One can use four functions to choose four types of cases without classifying all cases as either typical or deviant. The most typical and most deviant cases are proposed by Seawright and Gerring (2008). The most typical case has the smallest residual of all cases. The most deviant case has the largest residual of all cases. The two functions most_typical() and most_deviant() work in the same way and show you the case with its residual. The input into the function is an lm object.

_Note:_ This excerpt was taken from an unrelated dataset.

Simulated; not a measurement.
{"molecule": "Hf(MeCp)", "what": "The cross section and rate for the ionisation of (methylcyclopentadienyl)hafnium by electrons, with its polarisability, in the gas", "formula": "C6H7Hf", "ligands": {"MeCp": "methylcyclopentadienyl"}, "about": "Each species is calculated as one molecule in vacuum, in its lowest form found. Molecules are chosen to fill series, and some have never been made.", "series": ["The ions of M(MeCp), in the gas", "The ions of HfX, in the gas", "The ions of Hf(MeCp)(NMe2)ₙ, in the gas"], "method": {"structure": "The lowest form found of the neutral, a doublet, from starts that the learned potential OrbMol-v2 proposed. It was relaxed in ωB97X-D3(BJ), in PySCF.", "cross_section": "The binary-encounter-Bethe (BEB) model of Kim and Rudd (Phys. Rev. A 50, 3954), a formula with no fitted constant, on the binding and kinetic energies of Hartree–Fock orbitals from PySCF 2.15.1. Those are in def2-TZVP. The highest level is moved to ωB97M-V's vertical ionisation energy, and the others keep Hartree–Fock's, which are often too deep. The rates depend strongly on those levels, so they're rougher than the peak. It's the total over all the ions that a collision gives, but leaves out excitation followed by autoionisation. Atoms beyond Ne have that basis uncontracted, and SBKJC core potentials, after Huo and Kim (Chem. Phys. Lett. 319, 576). Ionisation from those cores is left out. With a transition metal, Hartree–Fock can settle in another electronic state than DFT's, which wasn't tested for here. Where a repeat of such a molecule found another state, the peak moved by up to 14%.", "dipole_and_polarisability": "ωB97M-V without its VV10 term, in PySCF, with all electrons in x2c-TZVPPall and diffuse functions. The polarisability is the electronic part alone, from the dipole in small static fields."}, "checks_against_measurements": ["On 1 measured peak cross section of a transition metal's compound, BEB is off by 0.30 Å² (2.0%), but that is too few to judge.", "The rates, and the cross sections away from the peak, aren't checked.", "On 16 measured polarisabilities (of hydrides, halides, three metallocenes and OsO4), ωB97M-V is off by a mean of 0.31 Å³ (3.6%), which passes the limit of 6% that was set beforehand, as do its trends. It had no case like this one, so this counts as unchecked."], "doubts": ["Some of these results are doubtful; see the notes after them."], "vertical_ionisation_energy_eV": {"ωB97M-V": 5.91, "PBE0-D3(BJ)": 5.85, "r²SCAN-D4": 5.84, "B2GP-PLYP-D3(BJ)": 5.86, "CCSD(T)": 6.09}, "Hartree–Fock_orbitals_[binding_eV,kinetic_eV,electrons]": [[5.8, 10.0, 1, "moved to the ionisation energy"], [6.5, 17.7, 1], [7.3, 32.4, 1], [9.3, 30.3, 1], [9.5, 29.6, 2], [9.8, 28.8, 1], [14.0, 35.2, 2], [14.4, 36.5, 2], [14.5, 28.9, 2], [15.2, 34.7, 4], [16.1, 28.9, 2], [16.3, 24.4, 2], [18.9, 30.9, 2], [20.1, 33.0, 2], [20.7, 35.1, 2], [24.9, 39.1, 2], [26.6, 41.1, 2], [28.1, 38.2, 2], [32.4, 38.8, 2], [43.1, 44.1, 2], [44.4, 43.0, 2], [45.0, 42.8, 2], [80.9, 33.1, 2], [306.0, 435.9, 12]], "BEB_cross_section_Å²": {"8 eV": 1.42, "10 eV": 3.04, "12 eV": 4.81, "15 eV": 6.93, "20 eV": 10.6, "30 eV": 15.5, "50 eV": 18.9, "70 eV": 19.3, "100 eV": 18.2, "200 eV": 14.0, "500 eV": 8.08, "1000 eV": 4.86}, "its_peak": {"eV": 64, "Å²": 19.3}, "BEB_rate_coefficient_for_Maxwellian_electrons_m³_per_s": {"kT = 2 eV": {"value": 3.5e-15, "with_the_methods'_highest_and_lowest_ionisation_energies": [3.3e-15, 3.6e-15]}, "kT = 3 eV": {"value": 1.4e-14, "with_the_methods'_highest_and_lowest_ionisation_energies": [1.4e-14, 1.4e-14]}, "kT = 5 eV": {"value": 5.3e-14, "with_the_methods'_highest_and_lowest_ionisation_energies": [5.1e-14, 5.3e-14]}, "kT = 10 eV": {"value": 1.8e-13, "with_the_methods'_highest_and_lowest_ionisation_energies": [1.8e-13, 1.8e-13]}}, "in_ωB97M-V": {"dipole_moment_D": 1.61, "mean_polarisability_Å³": 22.9}, "atoms_in_ωB97X-D3(BJ)_Å": "Hf 0.000 0.000 0.000; C 1.960 1.423 -0.531; C 0.887 2.338 -0.411; C 0.327 3.198 -1.507; C 0.411 2.263 0.920; C 1.202 1.319 1.635; C 2.168 0.795 0.730; H 2.524 1.232 -1.446; H -0.750 3.376 -1.362; H 0.470 2.731 -2.492; H 0.832 4.178 -1.521; H -0.428 2.834 1.321; H 1.101 1.065 2.690; H 2.943 0.065 0.962", "notes_on_the_results": {"doubts": ["In the reference determinant of CCSD(T), Hf(MeCp) is a mixture of spins (⟨S²⟩ is 0.96, against 0.75 for a pure doublet), which makes CCSD(T) and B2GP-PLYP-D3(BJ) less sure.", "In ωB97M-V, Hf(MeCp)⁺ at the neutral's structure is a mixture of spins (⟨S²⟩ is 0.56, against 0.00 for a pure singlet), and no energy is corrected for that."]}, "run_times": ["ωB97X-D3(BJ) relaxations of a neutral species, with its vibrations, and its single points in four functionals and with spin–orbit coupling, and its ions at that structure, its Hartree–Fock orbitals and its dipole in small fields, in PySCF (14 atoms): 1,858 s on 8 vCPUs (Intel Xeon)."]}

df <- lm(mpg ~ disp + wt, data = mtcars)
#> Merc 450SE 
#> 0.03421046
#> Toyota Corolla 
#>        6.34844

The most deviant case does not distinguish between cases that have a large negative and a large positive residual. Cases with a negative residual are overpredicted because the predicted outcome is higher than the observed outcome. Cases with a positive residual are underpredicted because the predicted outcome is lower than the observed outcome. It might not matter whether a case is overpredicted or underpredicted because both subtypes of outliers can have the same type of deviance. However, one might be interested in knowing whether a case has a positive or negative residual and what the most overpredicted and underpredicted cases are. This is what the functions most_overpredicted() and most_underpredicted() achieve, each taking an lm object as input.

# largest positive residual
#> Toyota Corolla 
#>        6.34844
# largest negative residual
#> Ferrari Dino 
#>     -3.40868

The package does not include functions for plotting the cases. There are multiple, very useful packages such as the olsrr package that can be used for the easy visualization of residuals.